Takács Quartet Returns to Richardson as PU Concerts Comes Back to Live Performance
By Nancy Plum
With a 22-appearance history of performing with Princeton University Concerts, the Takács Quartet has made a home at Richardson Auditorium and has become a good friend of the series. The four members of the string ensemble — violinists Edward Dusinberre and Harumi Rhodes, violist Richard O’Neill, and cellist András Fejér — returned to Richardson Auditorium last week after a nearly two-year hiatus performing in the area for an eclectic program featuring music for string quartet and an instrument rarely heard in Princeton. Joining the ensemble for last Thursday night’s concert celebrating the series’ return to live performance was bandoneón and accordina virtuoso Julien Labro, and the five musicians together created an impressive evening of innovative classical music.
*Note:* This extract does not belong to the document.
DFT results

cesium rubidium cadmium fluoride (CsRb2CdF5) in Immm (-2.25% biaxial (100) strain at constant perpendicular cell length) was studied in HSE06, where its avg. NN distance rNN equals 2.439 Å, its shortest center-to-vertex distance in the Rb coordination polyhedron equals 2.679 Å and its longest Rb bond length in the first coordination shell equals 2.924 Å.
U2O2Cl5 in Cmmm was studied in MACE-MPA-0 (machine-learned potential), where its heat of formation equals -2.38 eV atom⁻¹. Experimentally, U2O2Cl5 (phase not stated) has a formation enthalpy of -2197.4 kJ/mol (single crystal, 298.15 K, solution calorimetry).
Mg2YSbO6 in R3 (at the lattice parameters of Mg2YBiO6) was studied in PBEsol, where its calculated band gap Eg equals 3.23 eV.
In5P2As2Sb in C2 was studied in MACE-MPA-0 (machine-learned potential), where its lowest zone-center optical phonon frequency (negative if imaginary) equals 58.68 cm-1.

Born in France, Labro has brought music for the Argentine bandoneón to the forefront of the classical and jazz arenas. Most often heard in tango ensembles, the bandoneón creates its sound by pulling and pushing actions forcing air through bellows as the player routes air through reeds by pressing buttons on either side of the instrument. Labro has been applauded for his brilliant technique and imaginative arrangements, several of which he presented with the Takács Quartet. He connected with American composer Bryce Dessner when performing on Dessner’s score to the film The Two Popes, and when composer and performer were further introduced to the Takács Quartet, the seed for an imaginative commission was planted. Dessner’s Circles, performed by Labro and the Takács Quartet, interweaved rhythms and polyphonies of all five instruments, with a great deal of free expression from all the musicians.
Dessner’s Circles was co-commissioned by Princeton University Concerts and the consortium Music Accord, of which University Concerts is a member. The work began with the bandoneón contrasted with a chipper string accompaniment, and Labro showed particularly fast fingers on repeated motives and offbeat rhythms. The melodic ostinato became more ornamented as the piece went on, and the players together were able to cohesively move the music into other colors and shadings.
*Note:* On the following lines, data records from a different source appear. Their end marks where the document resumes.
We ran r2SCAN meta-GGA on La3Sb2Te (space group P-3m1, No. 164) and found that its mass density is 6.229 g/cm³, its mean nearest-neighbour (NN) spacing is 3.244 Å, its unit-cell edge length a is 4.629 Å, its cell parameter along the c axis is 11.32 Å and its average of the 6 shortest interatomic distances from the La site is 3.272 Å.

We ran r2SCAN meta-GGA on Hf4TiCr (space group Amm2, No. 38) and found that its mass density is 11.49 g/cm³, its mean nearest-neighbour (NN) spacing is 2.793 Å, its unit-cell edge length a is 3.270 Å, its b lattice parameter is 4.821 Å, its cell parameter along the c axis is 14.92 Å and its average of the 8 shortest interatomic distances from the Cr site is 2.766 Å.

When ordered Mg0.5Zn0.5Sc2Se4 (space group F-43m, No. 216) ((001) in-plane biaxial strain of -0.5%) is calculated with r2SCAN meta-GGA, the mass density is 4.402 g/cm³, the mean nearest-neighbour (NN) spacing is 2.562 Å, the shortest center-to-vertex distance in the Se coordination polyhedron is 2.485 Å, the longest Se bond length in the first coordination shell is 2.727 Å and the perpendicular strain ε⊥ along the (001) normal is 0.593 %.

When half-Heusler YNiBi ((001) in-plane biaxial strain of +2%) is calculated with r2SCAN meta-GGA, the mass density is 8.556 g/cm³, the mean nearest-neighbour (NN) spacing is 2.823 Å, the shortest center-to-vertex distance in the Bi coordination polyhedron is 2.823 Å, the longest Bi bond length in the first coordination shell is 2.823 Å and the perpendicular strain ε⊥ along the (001) normal is -0.864 %.

We ran HSE06 hybrid DFT on Sr4OSe3 (space group P4/mmm, No. 123) and found that its mass density is 4.481 g/cm³, its mean nearest-neighbour (NN) spacing is 2.829 Å, its unit-cell edge length a is 4.323 Å, its cell parameter along the c axis is 11.96 Å and its average of the 6 shortest interatomic distances from the O site is 2.907 Å.

We ran DFT (PBEsol) on BaNa4Y4 (space group I4/mmm, No. 139) and found that its mass density is 3.148 g/cm³, its mean nearest-neighbour (NN) spacing is 3.397 Å, its unit-cell edge length a is 10.52 Å, its cell parameter along the c axis is 5.580 Å and its average of the 12 shortest interatomic distances from the Na site is 3.623 Å.

When BaY2Se3 (space group P-3m1, No. 164) (atomic ordering with P-3m1 symmetry) is calculated with r2SCAN meta-GGA, the mass density is 5.592 g/cm³, the mean nearest-neighbour (NN) spacing is 2.981 Å, the unit-cell edge length a is 4.237 Å and the cell parameter along the c axis is 21.09 Å.

When LiTlO (space group P63mc, No. 186) is calculated with HSE06+D3, the mass density is 7.769 g/cm³, the mean nearest-neighbour (NN) spacing is 2.156 Å, the unit-cell edge length a is 3.271 Å, the cell parameter along the c axis is 10.49 Å and the shortest interatomic distance involving Tl is 2.468 Å.

We ran HSE06+D3 on C4H6N2Te3 (space group P21/c, No. 14) and found that its mass density is 3.139 g/cm³, its mean nearest-neighbour (NN) spacing is 1.342 Å, its unit-cell edge length a is 10.70 Å, its b lattice parameter is 23.54 Å, its cell parameter along the c axis is 8.087 Å and its lattice parameter β (conventional cell) is 104.9 degrees.

We ran r2SCAN meta-GGA on Ga6As5Sb (space group P3m1, No. 156) and found that its mass density is 5.335 g/cm³, its mean nearest-neighbour (NN) spacing is 2.464 Å, its unit-cell edge length a is 4.064 Å, its cell parameter along the c axis is 19.90 Å and its average of the 4 shortest interatomic distances from the Ga site is 2.489 Å.

Measurements on CaVO3 (Pm-3m) find a = 3.76 Å (cubic perovskite). Measurements on CaVO3 (perovskite type, Pnma) find a density of 4.291 g/cm³ (X-ray cell volume). We ran r2SCAN meta-GGA on cubic CaVO3 and found that its mass density is 4.254 g/cm³, its mean nearest-neighbour (NN) spacing is 2.050 Å, its unit-cell edge length a is 3.786 Å and its average of the 12 shortest interatomic distances from the Ca site is 2.677 Å.

We ran r2SCAN meta-GGA on Ta2MoAs6 (space group C222, No. 21) and found that its mass density is 9.624 g/cm³, its mean nearest-neighbour (NN) spacing is 2.624 Å, its unit-cell edge length a is 4.793 Å, its b lattice parameter is 8.281 Å, its cell parameter along the c axis is 7.888 Å and its average of the 12 shortest interatomic distances from the Ta site is 2.946 Å.

When C6H9N3Se2 (space group P21, No. 4) is calculated with HSE06+D3, the mass density is 1.760 g/cm³, the mean nearest-neighbour (NN) spacing is 1.190 Å, the unit-cell edge length a is 6.381 Å, the b lattice parameter is 8.012 Å, the cell parameter along the c axis is 10.38 Å and the lattice parameter β (conventional cell) is 89.73 degrees.

When Bi2TaNbO8 (space group P2/c) is calculated with r2SCAN meta-GGA, the mass density is 7.210 g/cm³, the mean nearest-neighbour (NN) spacing is 1.937 Å, the unit-cell edge length a is 6.270 Å, the b lattice parameter is 10.54 Å, the cell parameter along the c axis is 6.271 Å and the lattice parameter β (conventional cell) is 114.3 degrees.

As measured, HfSe2 (P-3m1) has a density of 7.46 g/cm³. We ran r²SCAN+D3(BJ) on HfSe2 (space group R-3m, No. 166) and found that its mass density is 7.248 g/cm³, its mean nearest-neighbour (NN) spacing is 2.663 Å, its unit-cell edge length a is 3.746 Å, its cell parameter along the c axis is 19.03 Å and its average of the 6 shortest interatomic distances from the Hf site is 2.663 Å.

We ran DFT (PBEsol) on Ni5Te8 (space group C2/m, No. 12) and found that its mass density is 8.050 g/cm³, its mean nearest-neighbour (NN) spacing is 2.579 Å, its unit-cell edge length a is 10.42 Å, its b lattice parameter is 7.726 Å, its cell parameter along the c axis is 8.500 Å and its lattice parameter β (conventional cell) is 127.6 degrees.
r²SCAN-D4//ωB97X-D3(BJ) run on gas-phase DEA reaction OsOF2 + e⁻ → OsF2 + O⁻ (remark: not checked against measurements) finished: thermodynamic energy threshold E_thr at 0 K = 4.39 eV
ωB97M-V//ωB97X-D3(BJ) run on the gas-phase dissociative electron attachment e⁻ + AlMe2(SiCl3) → AlMe(SiCl3)⁻ + CH3 (remark: not checked against measurements) finished: thermodynamic energy threshold E_thr at 0 K = 1.31 eV
r²SCAN+rVV10 run on amorphous HfO2 with 6.7 OH per nm², full inhibitor layer of pyridine (bound by pyridine → pyridine*), 1.19 nm² cell, 1.7 molecules per nm² (remark: one more molecule would fit; one patch of a glass that a learned potential made; this layer may not form) finished: highest occupied state of the slab referenced to the vacuum level = -4.49 eV, LUMO energy of the slab relative to the vacuum level = -1.83 eV
DFT (PBEsol) run on elemental ruthenium (P63/mmc, #194), atomic carbon adsorbed on the (0001) surface, unreconstructed vicinal (01-19) surface, close-packed B steps (triangular microfacet) alternating with A steps, mean terrace width 10.5 Å, C adsorbed in an fcc hollow site at the terrace center, bound to 3 terrace Ru atoms, one C per 8.1 Å of step length (remark: not checked against measurements; on a coarse k-mesh; may be a saddle) finished: site energy referenced to the most favourable position at the centre of the terrace = 0.71 eV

Ga3AlN2Sb2 (No. 6) by PET-OMat-S (machine-learned potential) => lowest zone-center optical phonon frequency (negative if imaginary) 61.53 cm^-1
AuAg (No. 221) by LDA (VWN) => calculated Eg 0.00 eV
Co9ZnGa2 (P4/mmm), on the lattice of Cu9ZnGa2 by r2SCAN meta-GGA => density of states within about 0.4 eV of the Fermi energy 1.096 states/eV per atom, electron spin polarization in an energy window around EF -67.33 %, largest local spin magnetic moment μ_spin 1.875 μB
YScC3N6 (No. 8) by r2SCAN meta-GGA => median photon energy of the optical transitions 6.705 eV
Hf4Mn (I4/m) by r2SCAN meta-GGA => mean atomic volume 19.7 Å^3/atom
scheelite-type potassium pertechnetate (No. 88), -0.8% biaxial strain in the (001) plane by DFT (PBEsol) => lattice constant a 5.609 angstrom, unit-cell parameter c 12.68 angstrom, density ρ 3.346 g/cc, mean nearest-neighbour distance 1.890 angstrom, shortest O–neighbor distance in the first coordination shell 1.712 angstrom, longest O–neighbour distance in the first coordination sphere 1.712 angstrom; vs measured: unstrained KTcO4 (scheelite, I41/a): a = 5.654 Å (X-ray diffraction)
CaB6 (Pm-3m) by DFT (PBEsol) => bulk modulus 153 GPa; vs measured: bulk modulus = 170 GPa (powder, synchrotron XRD in a diamond anvil cell at room temperature)
CdGeO2 (No. 8) by r²SCAN+rVV10 (remark: doubtful: the cells may differ in a second way, such as a distortion that only some of them made, so their differences needn't come from the stated change) => density ρ 6.615 g/cc, lattice constant a 13.38 angstrom, unit-cell edge length b 3.027 angstrom, unit-cell parameter c 5.381 angstrom, average distance from the Cd site to its 4 nearest neighbors 2.339 angstrom
CsRbBi3 (No. 69), on the lattice of CsKBi3 by DFT (PBEsol) => density of states within about 0.2 eV of the Fermi energy 0.260 states/eV per atom
HfZrCu2Ga2 (P-6m2), +1% uniaxial strain along [0001] by HSE06 hybrid DFT => calculated Eg 0.00 eV
D88 Mn5Ge3 by DFT-LDA => density of states within about 0.4 eV of the Fermi energy 1.028 states/eV per atom, electron spin polarization in an energy window around EF -1.47 %, largest local spin magnetic moment μ_spin 2.706 μB; vs measured: ordered moment = 2.35 μB (hexagonal Mn5Si3-type (D8_8), powder, for Mn, 50 K, vibrating sample magnetometry)
Ta8NiC4S8 (No. 166), +1% biaxial strain in the (0001) plane by PET-OMat-S (machine-learned potential) => elastic strain energy 2.827 meV atom⁻¹, mean biaxial stress (tension positive) 2.904 GPa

Labro’s performance throughout the concert not only demonstrated the technical capabilities of the bandoneón, but also showed Labro to be a composer with a command of both current times and the musical past. Meditation No. 1 for bandoneón and string quartet was, like many pieces heard in recent months, rooted in the events of the past two years, as Labro sought to capture moments free of disruptions from news outlets, social media, and technology. In the overall sonority of this piece, one heard the bandoneón as almost a fifth stringed instrument, with its sustaining sound adding a new color to the texture.
Labro’s playing of Dino Saluzzi’s Minguito brought out the piece’s roots as a depiction of a comedic Argentine television character. Saluzzi’s piece was all rhythm and jazz, with improvisatory melodic lines and multiple drones, to which Labro added a percussive effect by tapping on the bandoneón. Great clarity was evident in Labro’s arrangement of Johann Sebastian Bach’s setting of the Lutheran chorale “Wachet auf, ruft uns die Stimme.” Although one might not associate the tango-oriented bandoneón with sacred works, the instrument evolved in 19th-century Germany and was originally intended for religious as well as popular music. In Labro’s arrangement, an ornamented line easily flowed from his right hand, with dynamic variety in the slower-moving accompaniment and the chorale tune well-articulated in the tenor register.
Labro conceived Astoración as an imagined musical conversation with Argentine Nuevo Tango master and composer Astor Piazzolla, whose music has shaped Labro’s life and career. The electronic tape of dialog which accompanied Labro’s performance spoke of dancing music, the tango and the concept that “nothing is new — everything is old.” The performer on the tape played a second bandoneón, and the transitions between live and recorded instruments was so clean it was hard at times to tell where the tape ended and Labro’s playing began. Providing a contrasting timbre, Labro played passages of the music on the accordina, a 20th-century French reed instrument combining the sound of chromatic harmonica with the keyboard of a button accordion.
The Takács Quartet showed off its technical skills presenting Maurice Ravel’s String Quartet in F Major, dating from the composer’s time as a student in Paris. The four-movement Quartet was revolutionary for its equal treatment of melody, harmony, rhythm, and overall sound, as well as for its demands for a wide range of playing techniques from all musicians. Led by first violinist Edward Dusinberre, the Takács players well brought out the Classicism of the first movement. A passage of playing in octaves by Dusinberre and cellist András Fejér was especially elegant, as the violin sound shimmered over Fejér’s rich tone. The second movement was marked by a quick-moving dialog between Dusinberre and violist Richard O’Neill, as dynamic contrasts by the whole ensemble led the sound to dissipate to almost nothing at times.
O’Neill led the third movement with a dark viola melody, followed by an equally dark melodic line from second violinist Harumi Rhodes. Rhodes showed a particularly saucy approach to the melodic material in the closing movement, which began with fierce unison playing from all four musicians and ended as ferociously as it began.
The second commissioned premiere for the evening was Clarice Assad’s Clash, another work conceived during the tumultuous past two years and modeled on an “imaginary friction between two human beings.” Scored for bandoneón and string quartet, Clash was unsettled from the outset, with a jarring opening and a continual contrast between musical relaxation and tension. Relentless motion could be heard from all instruments, and despite the work’s discordant nature, melodic material was apparent, especially a smooth cello melody from Fejér.
Like all presenting organizations, Princeton University Concerts has a great deal of catching up to do for the last 18 months of little or no live performance. The series’ spring schedule is jam-packed, and last Thursday night’s concert was a definite sign that artists are more than happy to be back on a Princeton stage.